The Senior Notes are guaranteed by Global LLC and any subsidiaries of Global Operating LLC that guarantee Global Operating LLC’s obligations under the Revolver. The Company does not guarantee the Senior Notes. The terms of the Senior Notes are governed under an indenture among Global LLC, Global Operating LLC, any subsidiary guarantors and a trustee. The indenture provides that upon the occurrence of a change of control, as defined therein, Global Operating LLC must offer to repurchase the Senior Notes at 101% of the applicable principal amount, plus accrued and unpaid interest and additional interest, if any, to the repurchase date. The indenture also contains customary negative covenants, subject to a number of important exceptions and qualifications, applicable to Global LLC, Global Operating LLC and its restricted subsidiaries, including, covenants related to: indebtedness, disqualified stock and preferred stock; dividends and distributions to stockholders and parent entities; repurchase and redemption of capital stock; investments; transactions with affiliates; liens; mergers, consolidations and transfers of substantially all assets; transfer or sale of assets, including capital stock of subsidiaries; and prepayment, redemption or repurchase of indebtedness subordinated to the Senior Notes. The indenture also provides for
customary events of default which, upon occurrence, would permit or require the principal of and accrued interest on the Senior Notes to become or to be declared due and payable.
Project Debt
The Company typically finances renewable energy plants through project entity specific debt secured by the project entity’s assets (primarily the renewable energy systems) with no recourse to the Company. These financing arrangements typically provide for a credit facility used for construction, which upon completion is converted into term debt. As of September 30, 2015, the Company had $439.9 million of project-level debt that is secured by the assets of the applicable project subsidiaries and certain intermediary holding companies.
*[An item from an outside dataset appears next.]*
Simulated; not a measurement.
{"formula": "V(BF4)F", "space_group": "C2/c", "property": "band gap and magnetic moments under pressure", "method": {"name": "r²SCAN+U (U = 1 eV on V), from cells of slightly less and more volume with the shape and atoms relaxed, at 0 K", "program": "dft", "known_error": "In our tests of r²SCAN on nine mostly stiff crystals without moments, the gap's dE/d ln V was on average 1.0 eV from the measured one and its dE/dP 7 meV per GPa, though a soft crystal's error per GPa can be many times that, and those tests say nothing of a magnet's slopes."}, "notes": ["The remaining notes are on the crystal's structure and ground state.", "In our tests on five chlorides and bromides, the gap in r²SCAN with a U was up to 1.5 eV too narrow. We have tested no fluoride, whose gap may be several eV too narrow.", "r²SCAN+U can choose the wrong magnetic order, or give one to a crystal that really has none."], "caution": "Some of these results are doubtful; see the notes after them.", "values": {"gap_slope_with_pressure_meV_per_GPa": 5.4, "gap_slope_with_log_volume_eV": -0.12, "least_direct_gap_slope_with_log_volume_eV": -0.21, "log_moment_slope_with_log_volume": 0.0, "hydrostatic_bulk_modulus_GPa": 21.4}, "structure": {"cell": {"a": 7.015, "b": 7.951, "c": 7.423, "beta": 117.48}, "sites": [["V", "4a", 0, 0, 0], ["B", "4e", 0, 0.3422, 0.25], ["F", "4e", 0, 0.9057, 0.25], ["F", "8f", 0.0793, 0.2409, 0.1451], ["F", "8f", 0.1653, 0.4437, 0.3891]], "relaxed_in": "r²SCAN+U (U = 1 eV on V)", "starting_structure": "a calculated one from the Alexandria database"}, "ground_state": {"method": "r²SCAN+U", "program": "dft", "energy_above_hull_meV_per_atom": 26, "band_gap_eV": 3.33, "magnetic_order": "antiferromagnetic"}, "notes_on_the_results": {"notes": ["With 2% less and more volume (steps of 0.02 in ln V), and the shape and atoms relaxed, in the same magnetic order, the pressure changes by +0.44 and −0.41 GPa, which is a bulk modulus of 21.4 GPa. Each 1% of volume changes a by 0.20%, b by 0.62% and c by 0.28%, and the angles too.", "The r²SCAN+U gap changes by +3 meV when squeezed and by −2 meV when stretched, so dE/d ln V is −0.12 eV and dE/dP is 5.4 meV per GPa.", "The least direct gap changes by +5 meV when squeezed and by −3 meV when stretched, so its dE/d ln V is −0.21 eV and its dE/dP is 10.0 meV per GPa.", "The integral of the spin density's size, which is 0.43 μB per atom, changes by −0.01% when squeezed and by 0.00% when stretched, so d ln m/d ln V is 0.00.", "Its elastic constants didn't settle whether the structure is mechanically stable, and these results are for it with its symmetry kept.", "A slope of under 1 eV in the volume is within the method's error, so even its sign is unsure.", "The remaining notes are on the crystal's structure and ground state.", "In rougher runs, whose k-points may differ, another magnetic order lies only 2.3 meV per V above the one that is given, and has a gap in r²SCAN+U that is about 0.4 eV narrower."]}, "run_times": {"this_property": ["r²SCAN+U relaxation in a fixed cell, 9 runs (14 atoms, 243 k-points, spin-polarised): from 32 s (3 steps) to 60 s (4 steps) on 16 vCPUs, summing to 6.3 min.", "r²SCAN+U single point with band energies, 3 runs (14 atoms, 243 k-points, spin-polarised): from 18 s to 24 s (both of those: bands at 83 k-points) on 16 vCPUs (AMD EPYC), summing to 61 s.", "Together these used 2.0 vCPU-hours."]}}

Term debt for plants in South Africa consists of variable rate loans, totaling $196.3 million, with interest rates tied to the three-month LIBOR and the three-month Johannesburg Interbank Agreed Rate, as well as fixed rate loans totaling $140.6 million. The interest rates on the South Africa term debt as of September 30, 2015 range from 8.10% to 13.03% after accounting for hedging costs, and the debt matures between 2024 and 2031. Principal and interest are due and payable in arrears at the end of each fiscal quarter or semi-annually and on the maturity date of the credit facilities.
Term debt for plants in India consists of fixed and variable rate loans with interest rates tied to one of the following indexes: (i) the six-month LIBOR; (ii) the two-year Infrastructure Development Finance Company (“IDFC”) benchmark rate; (iii) the PFS reference rate; or (iv) the L&T prime lending rate. India term debt with fixed rates totaled $21.8 million as of September 30, 2015, with rates ranging from 4.54% to 18.00%. India term debt with variable rates totaled $73.0 million as of September 30, 2015, with rates ranging from 12.40% to 12.88%. All loans mature between 2017 and 2030. Principal and interest are due and payable in arrears monthly or quarterly and on the maturity dates of the credit facilities.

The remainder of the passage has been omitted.